The hero is a distinctly unclergy-like clergyman, a Geordie (it’s hard to picture a vicar or priest with a Geordie accent) whose preoccupation seems to be with pursuing the heroine rather than tending to his flock. The heroine is a wheelchair bound psychiatrist with a passion for horse riding. The tragic figure is provided in the first instance by a young woman riven by guilt over the death of her infant child in a fire.

The story includes intriguing references and examples of English rural customs such as the harvest festival , corn dollies, Pennine spirals and the like. The festival unique to the book is the Blood Harvest festival , a late autumn occurrence dating back to times when superfluous livestock were solemnly ritually slaughtered for consumption over the winter. (There’s some interesting stuff in Wikipedia on the various pre-Christian annual festivals – look up Wheel of the Year; cf also references to Bealtaine Lammas and Samhain festivals.)The book features an interesting variant on Bonfire Night (5 November) suggesting that it was in some way an adaptation of the earlier All Souls festival. (Possibly it was – but the fact remains that Guy Fawkes was found in the House of Lords on the night of 4 November)

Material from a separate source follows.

r2SCAN meta-GGA run on interstitial H at the coincidence interface of Al-terminated θ-CuAl2(001) with TiN(001), one solute per 0.72 nm² of interface, lattice-matched at 1:4 surface cells with a 0° twist, mismatch strain of 0.3% and 0.3% taken up by TiN (remark: not checked against measurements; an idealized interface, with no sites tried inside the TiN) finished: free-surface segregation energy (interstitial, bulk CuAl2 reference, solute on the CuAl2 fracture face, negative = binding) = -0.40 eV
r2SCAN meta-GGA run on interstitial F at the metastable form of the coincidence interface of Al-terminated θ-CuAl2(001) with N-terminated WC-type TaN(0001), one solute per 1.08 nm² of interface, lattice-matched at 3:15 surface cells with a 15° twist, mismatch strain of 0.1% and -3.7% taken up by TaN (remark: not checked against measurements; an idealized interface, with no sites tried inside the TaN; the clean interface may be only metastable; a lower structure may exist; the fracture surfaces are metastable; a lower, rearranged form on a fracture surface isn't counted; the host has moments that may be an artifact; the conductor would break within itself first) finished: free-surface segregation energy from an interstitial site in bulk CuAl2 (negative if bound), solute on the TaN fracture surface = -2.36 eV
r2SCAN meta-GGA run on interstitial H at the coincidence interface of Al-terminated θ-CuAl2(001) with Ti(0001), one solute atom per 1.08 nm², with Ti strained 0.1% and -3.6% to fit a 3:15 surface-cell match at 15° rotation (remark: not checked against measurements; an idealized interface, with no sites tried inside the Ti; the partner has distorted; the host has moments that may be an artifact; the interface was relaxed in a higher electronic state; the conductor would break within itself first) finished: free-surface segregation energy from an interstitial site in bulk CuAl2 (negative if bound) (solute on the Ti fracture surface) = -1.91 eV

The body count begins to mount – mostly very young girls, indeed the theme, according to the author, is children in danger. The tale as it eventually unfolds involves incest and pedophilia in an almost droit de seigneur  fashion towards young local children by the  town’s patriarchal magnate. Interwoven with this is a sad tale of generations of children in the locality suffering from congenital hypothyroidism, a disorder arising from a diet deficient in iodine, which in the case of the townspeople of Heptonclough was attributable to eating locally produced vegetables!  Environmentalists take note!

By the end justice has been done, the bad vanquished, the vicar has decided he doesn’t have a vocation and the novel’s sad Ophelia has met her fate. The surprising killer, though with mitigating circumstances – insanity – is female. The psychiatrist heroine is recuperating but unwilling/unable to allow the budding relationship with the vicar to develop. Interestingly, in Awakening, the facially disfigured heroine,  who is a vet, also has trouble relating to others (though with a very valid reason), while in Sacrifice the heroine doctor long harbours grave suspicions of her husband.

I found the book to be a page turner and a very good read, but then perhaps I was biased from the off. The book uses widely the device of short chapters (83 in 380 pages before a lengthy blockbuster final chapter); this is a considerable development from her earlier novels, where the chapter lengths were roughly one and a half or twice as long. There are fewer loose ends, in the form, inter alia, of the introduction of secondary characters, never fully developed  but with important roles to play. The author herself seems to be pleased with the character development in Blood Harvest, and to regard it as an advance in style, with which I concur.

A further development in her evolution as an author is that  in her most recent books she seems to be creating a serial heroine – Policewoman Lacey Flint –  for the future. On balance a writer to watch, certainly one to enjoy. Seven out of ten.